_Selected passage_
....

First, we'll grab the test dataset from the web. It consists of spectra of two made up consecutive reactions taken over some time after the start of the reaction. The reaction follows these kinetics:

$$\mathrm{A}\xrightarrow{k_a}\mathrm{B}\xrightarrow{k_B}\mathrm{C}$$

Each of the reactants has a specific spectrum. The intensities of the bands are proportional to the concentration of each of the reagents.

In [1]:
# set up environment
import numpy as np
import scipy as sp

from scipy.integrate import simps

import matplotlib.pyplot as plt
import matplotlib as mpl
import matplotlib.gridspec as gridspec
%matplotlib notebook

import urllib.request
from io import BytesIO
In [2]:
#get dataset
from spectroscopy_data.reduction import integration
data = integration()
wn = data["wn"]
dataset = data["dataset"]
specA = data["specA"]
specB = data["specB"]
specC = data["specC"]

This is what the series of spectra in this dataset looks like:

In [3]:
plt.figure()
gs = gridspec.GridSpec(1,2,width_ratios=[9, 1])
ax = plt.subplot(gs[0,0])
# plot spectra with color dependent on spectrum number
cmap = mpl.cm.RdYlGn
for spec_num, row in enumerate(dataset):
    plt.plot(wn, row, color=cmap(spec_num/(len(dataset)-1)))
plt.xlabel("wavenumber / $\mathrm{cm^{-1}}$")

....

_Exercise details_
List every key that is looked up in `data` under the comment "#get dataset" in the passage on spectra of two consecutive reactions, keeping the order in which the keys appear.

_Excerpted records_
....

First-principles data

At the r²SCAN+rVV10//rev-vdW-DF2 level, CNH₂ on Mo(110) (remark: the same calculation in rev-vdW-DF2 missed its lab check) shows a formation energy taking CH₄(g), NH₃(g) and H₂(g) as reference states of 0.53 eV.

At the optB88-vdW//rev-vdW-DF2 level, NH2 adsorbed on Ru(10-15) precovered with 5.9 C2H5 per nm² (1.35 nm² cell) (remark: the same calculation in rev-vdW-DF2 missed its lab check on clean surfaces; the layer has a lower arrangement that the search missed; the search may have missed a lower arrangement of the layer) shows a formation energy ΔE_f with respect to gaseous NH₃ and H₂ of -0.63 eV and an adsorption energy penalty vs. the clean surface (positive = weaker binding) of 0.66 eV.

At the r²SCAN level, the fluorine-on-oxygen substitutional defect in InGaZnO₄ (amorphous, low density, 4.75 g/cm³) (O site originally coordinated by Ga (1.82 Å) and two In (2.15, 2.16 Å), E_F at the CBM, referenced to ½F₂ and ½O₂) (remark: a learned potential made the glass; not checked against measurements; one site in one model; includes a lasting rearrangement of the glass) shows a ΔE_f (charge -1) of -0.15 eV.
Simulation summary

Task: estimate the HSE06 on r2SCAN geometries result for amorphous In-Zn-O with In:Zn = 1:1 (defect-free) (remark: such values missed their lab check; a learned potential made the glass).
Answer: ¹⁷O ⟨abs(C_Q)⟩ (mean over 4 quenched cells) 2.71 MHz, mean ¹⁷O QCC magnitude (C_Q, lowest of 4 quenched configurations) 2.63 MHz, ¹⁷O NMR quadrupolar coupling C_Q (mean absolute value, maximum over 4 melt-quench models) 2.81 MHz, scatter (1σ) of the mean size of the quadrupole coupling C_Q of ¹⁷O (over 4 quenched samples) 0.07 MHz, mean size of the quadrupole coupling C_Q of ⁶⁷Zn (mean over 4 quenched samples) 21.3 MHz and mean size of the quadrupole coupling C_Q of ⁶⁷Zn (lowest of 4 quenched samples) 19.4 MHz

....

_Result below_
- wn
- dataset
- specA
- specB
- specC